DEAR MERCURY: Way to go for your op-ed piece on the Mississippi Lofts ["The Big Picture," June 1]. I've got a suggestion for the NIMBYs up there: Fulfillment of your quest for neighborhood dominion may be found in Lake Oswego or the West Hills. Oh wait! You want shops within walking distance?! You like restaurants on the corner? You're going to miss being able to bike to downtown? Yeah, Last Thursdays are fun, aren't they!? What?!? You can't afford a house in the West Hills or Lake O??? Lighten up! Let's not allow a building that's five feet (!!!) too tall dry up the awesome—but fragile—urban ecosystem that we all enjoy so much.

Will Cervarich

THREE MISSISSIPPI...

DEAR MERCURY: As a resident of North Portland, I just wanted to say that I thoroughly enjoyed Amy Jenniges' article ["The Big Picture," June 1]. It expresses how truly in touch she is with the issues facing the Boise neighborhood and the Mississippi Lofts project. It's good to know that there are idealistic liberals out there who know that what we really need in North Portland are more wealthy white people. Density is the true issue here, and we need to pack the whiteys in. Amy knows that all the black people who now live in the Boise neighborhood either can't afford to, or don't want to go to all the lovely new cafés, restaurants, and boutiques on Mississippi Avenue. The people from the Pearl and Beaverton who are now required to support these businesses currently have to drive here. Why not give them places to live in fancy pads, towering over the rows of 100-year-old houses?

Steven Del Favero

FOR THE MISSISSIPPI LOFTS

DEAR MERCURY: I applaud the article regarding the dispute on the Mississippi Lofts ["The Big Picture," June 1]. Jane Jacobs [author of The Death and Life of Great American Cities] has been gone only a bit over a month, yet the Mississippi neighborhood has already forgotten her simple teachings: Dense, affordable multi-use spaces are the safest, most efficient way to build a city. Although I fully support preservation where it is appropriate, the one thing we can be sure of is that going forward there will be more people, not less. Less space, not more. Suburbanization has had its run and it has failed miserably; the only responsible way to accommodate more people is to build up, not out. This will necessarily require that "hot" neighborhoods undergo a change of mass and scale.
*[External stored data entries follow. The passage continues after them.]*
Y2ScIn2 in Immm | AM05 (remark: doubtful: it includes the strain energy of another functional's geometry) | formation energy from the elements -0.40 eV/atom
CuHg2GaTe2S2 in C2, monoclinic | HSEsol | theoretical band gap Eg 0.85 eV
ω-Ti, under uniaxial strain of +2.4% in the [1-100] direction, other dimensions fixed | PET-MAD-S 1.6 (machine-learned potential) (remark: without LO-TO splitting) | highest Γ-point phonon frequency 215 cm⁻¹
Hf3TeS2H3Br3 in Cm | r2SCAN+rVV10 | volume per atom 19.2 Å^3/atom
powellite (CaMoO4), biaxial ε∥ = +1%, (001) plane | DFT-r2SCAN (remark: without LO-TO splitting) | highest Γ-point phonon frequency 891 cm⁻¹ [lab value: unstrained CaMoO4 (I41/a): highest zone-centre phonon = 877 cm⁻¹ (Raman spectroscopy)]
Ag2Pd3Zn in P4/mmm, tetragonal | DFT (LDA) | theoretical band gap Eg 0.00 eV
Ta2NbTi3C3 in P3m1 | PET-OMat-S (machine-learned potential) | VRH shear modulus G 73.79 GPa | modulus of elasticity (Hill average) 194.2 GPa | c11 361.8 GPa | c12 89.07 GPa | c13 85.19 GPa | c33 343.8 GPa
MoCo2 in Immm, +3% biaxial strain in the (001) plane, other dimensions held | DFT-r2SCAN (remark: without LO-TO splitting) | highest Γ-point phonon frequency 241 cm⁻¹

Anything else is simply wishful thinking, irresponsible, and ultimately reeks of greed.

Brandon

CONGRATULATIONS TO BRANDON for evoking the great mind of Jane Jacobs, the revered critic of bad city planning who died on April 25 of this year, and for snagging himself some prizes as the Mercury Letter of the Week Winner! (That's good planning.) He gets two tickets to see Tapes 'n' Tapes at Berbati's on Sunday, June 18, plus $30 to No Fish! Go Fish!, whose fish-shaped sandwiches are also dense and affordable.